The EU is the world's largest exporting region of ferrous scrap, with it tallying an export volume of 17.4 million mt in 2020, as well as 1.6 million mt of copper, aluminum and nickel scrap, and 100,000 mt of precious metals scrap, according to the European Commission.

According to EU Comext data, 74.44% of the EU's ferrous scrap went to Organization for Economic Cooperation and Development countries and 25.56% to non-OECD countries on average in 2018 and 2019, with Turkey being the largest single destination.

Marco addressed the perceived misconception on ferrous scrap, of it being likened to a "dirty" or "gray" feedstock being an erroneous one, as it provided benefits to the environment as opposed to using virgin raw materials to produce steel.

"Using recycled steel saves energy and virgin raw material use. It reduces air pollution, water use, water pollution, and mining wastes," he said. "The benefit to the environment is tremendous. That is why the collection, recycling, and treatment [processing] of this raw material must be improved worldwide to aid more scrap-based production. But although scrap is reusable forever, there is just not enough of it globally, and the continuation to meet the world's steel demand has to come alongside the use of iron ore and coal as well."

Recycling steel not only aids the EU economy in terms of gross domestic product contribution, but it helps it to achieve reductions in carbon and greenhouse gases emissions, and to achieve a more circular economy, he said.

This also falls in line with the European Steel Association's Low Carbon Roadmap to achieve a CO2-neutral industry by 2050.

Carbon emissions were envisioned to be reduced by 80%-95% by 2050 from 1990 levels, according to the roadmap. However, this push could see an estimated increase of 35%-100% in terms of production cost for every mt of steel by then, because of the adaptation of new technologies and energy usage.
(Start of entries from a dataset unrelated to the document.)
Calculated properties

At the PBE0-D3(BJ) level, the gas-phase reaction Pd(acac)2 + HF → PdF(acac) + Hacac (acac: acetylacetonato) (remark: not checked against measurements) shows an enthalpy of reaction at 298 K of 151.2 kJ/mol and a ΔS(298 K, 1 bar) for the reaction of 76 J/(mol K).
According to r2SCAN meta-GGA, an O atom (bonded to 2 Ga and 1 Zn; 2.80 Å from the defect) at an O vacancy holding two H (charge +2; as one H on metal and a hydroxyl; the missing O was bonded to 2 In and 1 Zn; nearest metals In at 2.0 Å, Zn at 2.5 Å, Zn at 2.8 Å, Zn at 3.7 Å and Ga at 4.0 Å) in amorphous InGaZnO$_{4}$ with a low mass density of 4.75 g cm⁻³ (remark: such values missed their lab check; a learned potential made the glass; includes a lasting rearrangement of the glass) has a C_Q(¹⁷O) of 4.04 MHz and a quadrupolar asymmetry of 0.76.
According to RPBE//r2SCAN+rVV10, the etch reaction Co(s) + 2 CH3COOH(g) → Co(CH3COO)2(g) + H2(g) of bulk Co in P63/mmc (remark: only r2SCAN+rVV10 has a lab check's verdict; another spin state is close in energy) has an overall ΔE per removed atom of 1.52 eV.
At the B2GP-PLYP-D3(BJ)//ωB97X-D3(BJ) level, the reaction HOCH$_{2}$CH$_{2}$OH(g) + e⁻ → HOCH$_{2}$CH$_{2}$O(g) + H⁻(g) (parent molecule: ethylene glycol) (remark: not checked against measurements) shows a thermochemical threshold at 0 K of 3.86 eV.
At the transition-state theory on r2SCAN+rVV10 level, the etch step *IrBr2 + *Br → IrBr3(g) (the Ir is an adatom, and takes Br from the terrace) on Ir(111) with 3.9×10¹⁴ cm⁻² Br adsorbed on the terrace (1.02 nm² surface cell) (remark: not checked against measurements; a higher saddle may lie on the way; the products lie above the transition state; the saddle may be that of another motion) shows a log10(k [s⁻¹]) of the activated step at 25 °C of 9.7, a log10(k [s⁻¹]) of the activated step at 250 °C of 10.8 and a log10(k [s⁻¹]) of the activated step at 600 °C of 11.4.
According to ωB97M-V/SMD//B3LYP-D4 with 12 explicit outer waters and a learned potential's vibrations, the aqueous conversion of [Mn(C2H3O2)(H2O)4]⁺ (octahedral, sextet, ligand bound by 2 carboxyl O) to [Mn(C2H3O2)(H2O)5]⁺ (octahedral, sextet, ligand bound by 1 carboxyl O) (balanced by liquid water; ligand, in any protonation state: acetate) (remark: not checked against measurements; unsure by about 10 kJ/mol; a structure keeps a stray imaginary mode) has a standard free energy change ΔG° at 25 °C of 6.0 kJ/mol.
At the r2SCAN+rVV10 level, a surface Ti atom (bonded to 8 Si, and to F of the adsorbate; 0.1 Å above the adsorbate-free surface's top heavy atom) beside adsorbed atomic F on clean C54-TiSi$_{2}$(001) (surface coverage 0.64 nm⁻²) (remark: the thin slab distorts; the surface is metastable, as it has a lower form) shows a shortest Ti–Si bond of 2.65 Å, a length of the longest titanium–silicon bond of 2.97 Å and an interatomic distance of the Ti-F bond (substrate to adsorbate) of 1.80 Å.
According to r2SCAN+rVV10, the band of the Ge-H stretch of GeH bonded to three Ge (3 modes per cell) at the reacting site after the step H2S(g) → SH* + H* (at two bonded surface atoms (bare Ge and bare Ge)) on otherwise H-passivated (110) surface of Ge (cell area 1.4 nm²) (remark: the product may have lower forms) has a lowest harmonic normal-mode frequency within the band of 2037 cm^-1 and a highest harmonic frequency in the band of 2081 cm^-1.
At the r2SCAN+rVV10 level, the reaction Si-O + H2O → Si-OH + H-O of one molecule with one Si-O bond in amorphous SiOCN with 11 at.% H (Si$_{40}$O$_{40}$N$_{18}$C$_{10}$H$_{14}$ model) (initial state with the molecule beside one typical 1.62 Å bond, which joins the target Si (neighbors: 3 O, 1 N) to the leaving O (neighbors: 2 Si, bond angle 120°)) (remark: the glass is a bond-switching model) shows a distance between the attacked Si and the leaving O of 1.62 Å, a separation between the Si under attack and the incoming molecule's O of 6.29 Å, a distance between the attacking molecule's oxygen and the transferring hydrogen of 0.97 Å and an O(leaving)–H(transferred) distance of 5.27 Å.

Marco's comments also echoed global efforts to reduce carbon emissions by using more recycled steel, which has inevitably led to increased demand even in Asia, particularly from producers using the more carbon emissions-heavy blast furnace route.

Industry sources said by increasing the uptake of recycled steel in the BOF process, it would provide a quick solution to reduce steelmaking's CO2 emissions, in comparison to hefty costs that would be incurred for radical structural changes. Though industry sources also cited that the lack of availability of high quality scrap currently would act as a limiting factor on its increased dependency as a solution.

"The future in steel production is toward using more metallics like HBI [hot briquetted iron] and scrap," Marco added.